** TRY IT **
Give only the number of lines in the listing below where the string "film" occurs.

** RECORDS PROVIDED **
{"formula": "Hf₃ZrCN₃", "sg": "R3m", "case": "-1% strain applied along the [0001] axis", "xc": "PET-OMat-S (machine-learned potential)", "atomic volume [Å³/atom]": 12.0}
{"formula": "Mn₃Al", "sg": "I4/mmm", "xc": "DFT-r2SCAN", "mean density of states in a window of roughly ±0.2 eV centred on E_F [states/eV per atom]": 0.563, "average Fermi velocity [10⁵ m/s]": 2.929, "spin polarization around the Fermi energy [%]": -71.27, "largest atomic spin magnetic moment [μ_B]": 3.661}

## strontium metatantalate (SrTa2O6) in C2/m, (110)-oriented surface, top layer O, then O and Ta
r²SCAN results
outward relaxation of surface O atoms relative to the slab center: 0.10 angstrom

## zinc blende gallium phosphide in F-43m, V_Ga center
HSE06 results
remark: v_Ga can rearrange into a lower defect
total magnetisation (charge state -1): 2 μB
total magnetisation (charge state -2): 1 μB
total magnetisation (charge state -3): 0 μB

## YCuTeS in P21/c, V_Te center
r2SCAN with HSE06 band edges results
remark: further charges may be stable
(+2/0) charge transition level above the VBM: 0.60 eV
(+2/0) charge transition level below the CBM: 0.54 eV

## ordered Mg0.125Zn0.875O(001) surface in Cm, top layer MgZnO2, then Zn2O2, from the bulk band edges
r²SCAN results
electron affinity χ: 4.1 eV

## Nb2Pd3Se8 in Pbam, Br_Se center, site 4h at 0.07 0.38 0.5
r2SCAN with HSE06 band edges results
remark: further charges may be stable
(+1/0) charge transition level above the VBM: 0.80 eV
(+1/0) charge transition level below the CBM: 0.21 eV

## Ruddlesden-Popper Ba2ZrO4 in I4/mmm, (101) surface, ending in half a plane of O over Ba
r²SCAN results
mean of the two principal surface stresses (tension positive): 0.4 N/m

## Cu2HgSnTe2Se2 in C2, N_Se center, in the growth that favours it most
r2SCAN+rVV10 with HSE06 band edges results
defect formation energy with EF halfway between the VBM and CBM: 2.95 eV

## X1-LSO, Lu_i center, in the growth that favours it most
r2SCAN with HSE06 band edges results
defect formation energy ΔHD,q (q = +3, EF = EV): -5.97 eV
defect formation energy ΔHD,q (q = +2, EF = EV): -1.90 eV
defect formation energy ΔHD,q (q = +1, EF = EV): 3.20 eV
defect formation energy ΔHD,q (q = 0, EF = EV): 8.77 eV
defect formation energy ΔHD,q (q = -1, EF = EV): 15.77 eV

Computed values

Formula	Space group	System	experiment	Theory	Remark	Result
Pb2SbNbO6	Pmm2	-	-	r²SCAN	-	N(E) within ~0.2 eV of EF 0.214 states/eV per atom
NaHg2	Fd-3m	-	NaHg2 (hexagonal, P6/mmm): band gap = 0 eV (a metal, no gap)	r²SCAN	-	calculated electronic band gap 0.0 eV
CdAs	Fm-3m	-	-	GGA-PBE	-	N(E) within ~0.2 eV of EF 0.576 states/eV per atom; average vF 8.808 10⁵ m/s; Hill-averaged shear modulus GH 15.69 GPa; isotropic Young's modulus in the Voigt–Reuss–Hill (VRH) scheme 43.39 GPa; E − E(Pbca) 196.1 meV per atom
NaCrSe2	C2/m	-	-	GGA-PBE	not the ground state	D_calc 4.607 g/cm^3; mean nearest-neighbor separation 2.674 Å; lattice parameter a 6.457 Å; b-axis length 3.771 Å; c 7.237 Å; conventional unit-cell parameter β 107.7 °
cubic CaVO3	-	pressure: 9 GPa	-	r²SCAN	-	N(E) within ~0.2 eV of EF 0.299 states/eV per atom; near-EF spin polarization 34.75 %
MgZnAs2O7	C2	C2 ordering, 33% unlike pairs	-	PBEsol+D3	-	electron band mass 0.34 m_e
chalcopyrite CuInSe2	I-42d	-3% uniaxial strain along [001]	unstrained CuInSe2 (I-42d): highest zone-centre phonon = 212 cm⁻¹ (unpolarised far-infrared reflectivity)	MACE-MPA-0+D3(BJ) (machine-learned potential)	without LO-TO splitting	highest optical phonon frequency at Γ 214 cm-1
GaBNSb	R3m	pressure: 12 GPa	-	GGA-PBEsol	-	volume change -8.693 %
SnSiO4	Cmmm	-	-	HSE06@PBE	-	calculated electronic band gap 4.0 eV
HfO2	P4_2/nmc	(001)-plane biaxial strain: +1.5%	-	PET-OMAD-S (machine-learned potential)	-	lowest Γ-point phonon frequency excluding acoustic modes (imaginary reported as negative) 60.87 cm-1
Ge3Si3N8	Imm2	-	-	GGA-PBEsol	-	V/N 9 Å³ per atom
TaNbP2	P-3m1	-	-	SevenNet-0 (machine-learned potential)	-	V/N 16 Å³ per atom
Pb2SnTiO6	R3m	-	-	DFT-LDA	doubtful: it includes the strain energy of another functional's geometry	E_form -2.1 eV per atom
GaAlP2	P3m1	-3% [11-20] uniaxial strain	-	GGA-PBEsol	-	lowest Γ-point phonon frequency excluding acoustic modes (imaginary reported as negative) 84.34 cm-1; relative permittivity εr (electronic contribution, averaged over directions) 9.441; orientationally averaged refractive index in the long-wavelength limit 3.073
SrCaAsCl	Pmmm	-	-	rev-vdW-DF2	-	E_form -1.7 eV per atom
In2GaAlP4	Cm	(001)-plane biaxial strain: -3%	-	r²SCAN	-	lattice parameter a 12.91 Å; b-axis length 3.889 Å; c 7.120 Å; D_calc 4.230 g/cm^3; mean nearest-neighbor separation 2.382 Å; shortest bond length from Ga to its first coordination sphere 2.338 Å
Sr2ZrNbO6	P4/mmm	-	-	SevenNet-l3i5 (machine-learned potential)	-	Hill-averaged shear modulus GH 66.84 GPa; isotropic Young's modulus in the Voigt–Reuss–Hill (VRH) scheme 175.9 GPa; C11 244.7 GPa; C12 150.4 GPa; C13 83.43 GPa; C33 312.0 GPa
GeSi3O8	P3	(0001)-plane biaxial strain: +2.4%	-	AM05	-	V/N 16 Å³ per atom
Fe8Co5Ni3	P2/m	(001)-plane biaxial strain: -0.8%	-	EAM (force field)	doubtful: it relaxed to a cell whose proportions differ from the given one's by over 8%	V/N 11 Å³ per atom
AgCrZrS4	P2/m	-	-	GGA-PBE	-	magnetic moment 0.4 Bohr magnetons per atom
MgBr2	P6_3/mmc	-	-	GGA-PBEsol	-	V/N 31 Å³ per atom
Na2ZnHfO4	C2/m	-	-	r²SCAN	without LO-TO splitting	highest optical phonon frequency at Γ 619 cm-1
Zr3Mo3C2N4	P-3m1	-	-	r²SCAN	-	N(E) within ~0.4 eV of EF 0.451 states/eV per atom
Mg3Zn2O5	R-3m	pressure: 8 GPa	-	GGA-PBEsol	-	hole eff. mass (directional harmonic avg.) 1.137 m_e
DFT (LDA) gives monoclinic ordered GeS0.5Se0.5 (space group P2_1/m) ([010] axis strained uniaxially by -1.5%) a volume of 20.1 Å³/atom.
PBE+D3(BJ) predicts that trigonal BaSiN2 (space group P3m1) has a formation energy of -0.33 eV/atom.
DFT-PBEsol gives hexagonal ordered W0.8Mo0.2N (space group P-6m2) (biaxial ε_∥ = +1.6%, (0001) plane) a lattice constant a of 2.892 Å, a lattice constant c of 14.18 Å, a density of 14.57 g/cm³, a mean distance to the nearest neighbour of 2.181 Å, a shortest distance from W to its first shell of neighbours of 2.157 Å and a longest distance from W to its first shell of neighbours of 2.194 Å.
PET-OMat-S (machine-learned potential) gives orthorhombic NiCuAl2 (space group Imm2) a formation energy of -0.32 eV/atom.
DFT-PBEsol gives a free-standing 2D crystal of SnSe2 (biaxial strain ε_∥ = +1.5%) an energy relative to the unstrained cell of 4.183 meV/atom and a mean in-plane stress, positive in tension of 1.131 N/m.
DFT-PBE gives Pt3NiGeSi3 (space group Pm) (at 8 GPa) a lattice constant a of 5.512 Å, a lattice constant b of 3.521 Å, a lattice constant c of 5.914 Å, a density of 11.59 g/cm³, a mean distance to the nearest neighbour of 2.374 Å and a shortest distance from Ge to its first shell of neighbours of 2.414 Å.
DFT-PBEsol predicts that Ti2TaNbSi8 (space group Cm) has a lattice constant a of 7.051 Å, a lattice constant b of 7.161 Å, a lattice constant c of 7.001 Å, a density of 5.770 g/cm³, a mean distance to the nearest neighbour of 2.503 Å and a β of the conventional cell of 104.6 °.
PET-OMat-S (machine-learned potential) predicts that trigonal TiCoNiSi6 (space group P3m1) ([11-20] axis strained uniaxially by +2%) has a volume of 14.3 Å³/atom.
GFN1-xTB (tight binding) gives hexagonal BN (space group P-6m2) a bulk modulus of 125 GPa. Experiment gives BN (c-BN, F-43m) a bulk modulus of 398.6 GPa.
DFT (LDA) predicts that a free-standing 2D crystal of MoS2 (+1.6% in-plane uniaxial strain perpendicular to the shortest lattice vector) has a lowest optical phonon at the zone centre (negative if imaginary) of 285.5 cm⁻¹.
PET-MAD-S 1.6+D3(BJ) (machine-learned potential) predicts that Ga4AlP5 (space group I-4) has a formation energy of -0.56 eV/atom.
PET-OMat-S+D3(BJ) (machine-learned potential) gives trigonal Ga3Sc2InN6 (space group P3m1) a bulk modulus of 200 GPa.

- stannite CCoTS: LDA largest spin moment on one atom 1.762 μB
DFT results

compound & space group & case & method & result & experiment \\
\hline
CdSe3Zn2 & P6_3mc & - & DFT-PBEsol & theoretical band gap 0.9 eV & - \\
NaCl-type strontium selenide & - & - & GW (G0W0 from PBE) & theoretical smallest direct gap 4.171 eV & smallest direct gap = 4.47 eV (NaCl type, single crystal, 2 K, direct gap at X point) \\
LiMgPt4 & P-6 & +3.6% biaxial strain in the (0001) plane & DFT-PBE & density of states within about 0.2 eV of the Fermi level 0.545 states/eV per atom; energy relative to the unstrained cell 34.75 meV/atom; mean in-plane stress, positive in tension 9.045 GPa & - \\
F3LiV & R-3 & -4.5% biaxial strain in the (0001) plane, other dimensions held & revTPSS & largest spin moment on one atom 2.162 μB & - \\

Calculated properties

Compound, Space group, Case, measured, Functional, Remark, Result
Sc2RuSn, P4/mmm, "(110) surface, 4.5 Å film", -, DFT-HSE06, -, density of states within about 0.2 eV of the Fermi level 0.568 states/eV per atom
(100) RhLaMgSi2 surface, #119, d_slab = 10.3 Å, -, DFT (LDA), doubtful: it includes the strain energy of another functional's geometry, surface energy 1.6 J/m2
HfCu4Zn, F-43m, "Ti substituting for Hf, 1 in 4", -, vdW-DF3-opt2, -, density of states within about 0.4 eV of the Fermi level 0.368 states/eV per atom
iridium trifluoride, #167, -, formation enthalpy -1013 kJ/mol for Ir2F6 (0 K), PET-MAD-S 1.6 (machine-learned potential), -, formation energy -1.5 eV/atom
(110) TaSi2C3 surface, #36, d_slab = 14.8 Å, -, optB86b-vdW, -, work function 3.7 eV
Mn3LaGe2, #194, -, -, DFT-r2SCAN, doubtful, elastic constant C44 29.64 GPa; Poisson's ratio (Hill average) 0.311; longitudinal speed of sound in a polycrystal 3.978 km/s; transverse speed of sound in a polycrystal 2.083 km/s; elastic Debye temperature 259.8 K
(100) Rb5H3Cl2 surface, #12, d_slab = 18.7 Å, -, DFT-r2SCAN, -, ionization potential 2.8 eV
(100) scandium nickel borocarbide surface, #139, d_slab = 10.0 Å, -, DFT (LDA), -, work function 4.7 eV
GaNb3C2, #194, "Zr dopant on a Nb site (3-fold site), site fraction 1/24", -, DFT-PBEsol, -, substitution energy -0.4 eV
Rb2SeCl6, #225, "S dopant on a Se site, site fraction 1/4", -, DFT-HSE06, doubtful: it includes the strain energy of another functional's geometry, substitution energy 1.4 eV
Ga7NP2As4, #1, "Sn dopant on an As site (site 4 of 4), site fraction 1/8", -, DFT-HSE06, "doubtful: the cells may differ in a second way, such as a distortion that only some of them made, so their differences needn't come from the stated change", calculated widest gap near the Fermi level 0.520 eV
Hf2N2O, #11, "Se dopant on a N site (4-fold site), site fraction 1/16", -, DFT-HSE06, -, calculated widest gap near the Fermi level 1.963 eV; calculated gap between filled and empty levels 0.000 eV
Rb3OI, #194, "neutral Rb monovacancy, supercell size: 30 atoms", -, DFT-r2SCAN, -, net spin moment of the cell 1 μB; largest spin moment on one atom 0.349 μB
GaPd14Mn, #123, "neutral Pd monovacancy (site 5 of 5), supercell size: 32 atoms", -, DFT-r2SCAN, -, mean outward shift of the defect site's first shell of neighbours -0.049 Å; largest shift of a host atom 0.115 Å
ZnLaPO, #129, -, -, BEEF-vdW, doubtful: it includes the strain energy of another functional's geometry, formation energy -1.9 eV/atom
Zr5Sb3As, #193, -, -, DFT (LDA), -, density of states within about 0.4 eV of the Fermi level 0.571 states/eV per atom
Ta4LaO12, #229, -, -, r²SCAN+D3(BJ)-ATM, -, density of states within about 0.4 eV of the Fermi level 0.377 states/eV per atom
Sr2IrAuIn4, Amm2, "(010) surface, 6.7 Å film", -, DFT-r2SCAN, -, work function 3.3 eV
Ge6TeSe5, #8, -, -, SevenNet-0 (machine-learned potential), -, shear modulus (Hill average) 11.20 GPa; Young's modulus (Hill average) 29.70 GPa; Poisson's ratio (Hill average) 0.326; longitudinal speed of sound in a polycrystal 2.876 km/s; transverse speed of sound in a polycrystal 1.461 km/s; elastic Debye temperature 166.1 K
CSiO4, #4, "Ga dopant on a C site, site fraction 1/4", -, DFT (LDA), doubtful: it includes the strain energy of another functional's geometry, substitution energy -0.3 eV
(11-20) Au3Sr surface, #166, d_slab = 11.7 Å, -, DFT-HSE06, -, work function 3.9 eV
ZrScP2, #123, -, -, DFT-HSE06, -, density of states within about 0.2 eV of the Fermi level 0.283 states/eV per atom; mean Fermi velocity 8.577 10⁵ m/s
yttrium hexaboride, #221, "Se dopant on a B site, site fraction 1/24", -, DFT-PBEsol, -, density of states within about 0.4 eV of the Fermi level 0.147 states/eV per atom
Cu3NiCo4, #166, "neutral Ni monovacancy, supercell size: 32 atoms", -, DFT-r2SCAN, -, mean outward shift of the defect site's first shell of neighbours -0.029 Å; largest shift of a host atom 0.037 Å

** ANSWER TO THIS EXERCISE **
2